Who buys art and why? There are the investors, they get the press. Here’s a Rothko and a Van Gogh in the same auction estimated to bring about the same price, around twenty seven million, immediately to be re-crated and sent back to storage hoping they bring fifty the next time they see daylight. So much alike. ‘Art accrues value faster than the stock market,’ becomes the boilerplate refrain for almost any hustle chasing big discretionary bankrolls. It was housing equities before the crash of 2008, just as the dutch once went crazy for tulips, the classic case of market mania and the frenetic psychology of auction. As art appreciators the ultra-wealthy don’t count since they don’t look, only interested in outbidding their ‘friends’ and bragging about the big return, just another form of gaming to them. Pretend you ‘get it’ if you must.

Big corporations buy art to gain prestige among peers, and in an attempt to infuse some color into their cost efficient, steel and glass architecture. They favor abstraction, open-ended, non-committal, big splashy patches in the chrome and grey conference room, behind the receptionist. Existential questioning isn’t their bag, and they purchase through agencies, hire a curator, don’t really care. The large public institutions, museums and such, favor big ticket units, doing an indecent tango with the donor class as the tax burden trickles down, and they measure their success in bucks transferred.

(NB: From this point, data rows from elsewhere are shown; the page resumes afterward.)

Relaxed surfaces of HfTa2N (P4/nmm)

Miller indices refer to the conventional cell with roughly a = 3.3 Å, c = 11.3 Å. A slab's termination, or an adsorbate's site, needn't be the most stable one. Unless it was free, the lattice is the bulk crystal's, which may come from another functional.

A (001) slab (2 Hf, 2 N and 4 Ta atoms), relaxed in r2SCAN:
8
Lattice="3.2896 0 0 0 3.2896 0 0 0 24.0377" pbc="T T F"
N 0.822 0.822 7.422
Hf 2.467 2.467 7.672
Ta 0.822 0.822 9.618
Ta 2.467 2.467 11.2
Ta 0.822 0.822 12.838
Ta 2.467 2.467 14.419
Hf 0.822 0.822 16.366
N 2.467 2.467 16.616

A (110) slab (10 Hf, 10 N and 20 Ta atoms), relaxed in r2SCAN:
40
Lattice="4.6522 0 0 0 11.1681 0 0 0 24.3044" pbc="T T F"
N 2.326 1.067 7.523
Ta 0 4.817 7.497
Ta 2.326 6.351 7.497
N 0 10.101 7.523
Ta 2.326 3.15 7.577
Ta 0 8.018 7.577
Hf 0 1.079 7.711
Hf 2.326 10.089 7.711
Ta 0 3.224 9.747
Ta 2.326 7.945 9.747
Ta 2.326 4.777 9.819
Ta 0 6.391 9.819
N 0 1.016 9.879
Hf 2.326 1.203 9.907
Hf 0 9.965 9.907
N 2.326 10.153 9.879
N 2.326 1.035 12.152
Hf 0 1.183 12.152
Ta 2.326 3.241 12.152
Ta 0 4.754 12.152
Ta 2.326 6.414 12.152
Ta 0 7.927 12.152
Hf 2.326 9.985 12.152
N 0 10.133 12.152
N 0 1.016 14.425
Hf 2.326 1.203 14.397
Hf 0 9.965 14.397
N 2.326 10.153 14.425
Ta 2.326 4.777 14.486
Ta 0 6.391 14.486
Ta 0 3.224 14.557
Ta 2.326 7.945 14.557
Hf 0 1.079 16.593
Hf 2.326 10.089 16.593
Ta 2.326 3.15 16.727
Ta 0 8.018 16.727
N 2.326 1.067 16.782
Ta 0 4.817 16.807
Ta 2.326 6.351 16.807
N 0 10.101 16.782

A (111) slab (10 Hf, 10 N and 20 Ta atoms), relaxed in r2SCAN with the first 14 atoms held:
40
Lattice="4.6522 0 0 2.3261 11.4078 0 0 0 26.0677" pbc="T T F"
Hf 2.326 11.313 11.312
N 4.652 11.265 11.302
Ta 2.326 1.941 11.736
Ta 4.652 3.47 12.054
Ta 2.326 5.092 12.392
Ta 4.652 6.621 12.711
Hf 2.326 8.657 13.135
N 4.652 8.705 13.145
N 2.326 10.791 13.579
Hf 4.652 10.839 13.589
Ta 4.652 1.467 14.013
Ta 2.326 2.996 14.332
Ta 4.652 4.618 14.67
Ta 2.326 6.147 14.988
Ta 4.652 4.583 7.697
Ta 2.326 6.153 7.895
Ta 4.652 7.57 8.241
N 4.652 9.641 8.584
Hf 2.326 9.574 8.747
N 4.652 0.309 9.015
Hf 2.326 0.298 9.166
Ta 4.652 2.362 9.435
Ta 2.326 3.933 9.643
Ta 4.652 5.542 10.159
Ta 2.326 7.076 10.423
Hf 4.652 9.07 10.891
N 2.326 9.187 10.904
Hf 4.652 8.089 15.326
N 2.326 8.302 15.365
N 4.652 10.31 15.78
Hf 2.326 10.492 15.815
Ta 2.326 1.033 16.548
Ta 4.652 2.683 16.559
Ta 2.326 4.174 16.993
Ta 4.652 5.724 17.263
Hf 2.326 7.762 17.461
N 4.652 7.756 17.675
Hf 4.652 9.862 17.887
N 2.326 9.87 18.095
Ta 4.652 0.497 18.253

Turns out the ones who generally like art best are poor people, those who can least afford it, an irony passing itself off as a law of the universe. Economics aside, maybe it’s life experience, the grind of physical work, learning a trade, doing home repairs that makes the common citizen receptive to art’s physical presence. Could be they can better conceive of process and practice, and what it takes to turn pure thought into a material object. It’s also possible they live in less than glamourous circumstances and feel a desire to own something of value they can see everyday, unlike their retirement fund. Might even turn out some of them are thoughtful and well read, dropouts, too skeptical of cultural politics to believe in soup cans but willing to consider actual accomplishment. Pushed aside in a rigged system, blue collars are not disinterested in art.


You can see art like them without giving away your stuff, scuffing up the hands. Art will help you -- try going back the other direction. When you look at art consider how it was made and what it tells you. You can squint at the explanation posted on the wall, or attempt to see and comprehend what’s actually in the frame, the way the less culturally sophisticated, more-grounded poor person might. You can bet the cavalier looking out at you there among the gawkers at the corner of the painting is the artist himself, just as he looked the day he delivered it, wearing that same sly smile, never to be noticed by his rich patron and finally to be seen by you this morning, he winks at you across a couple of centuries. Such as that.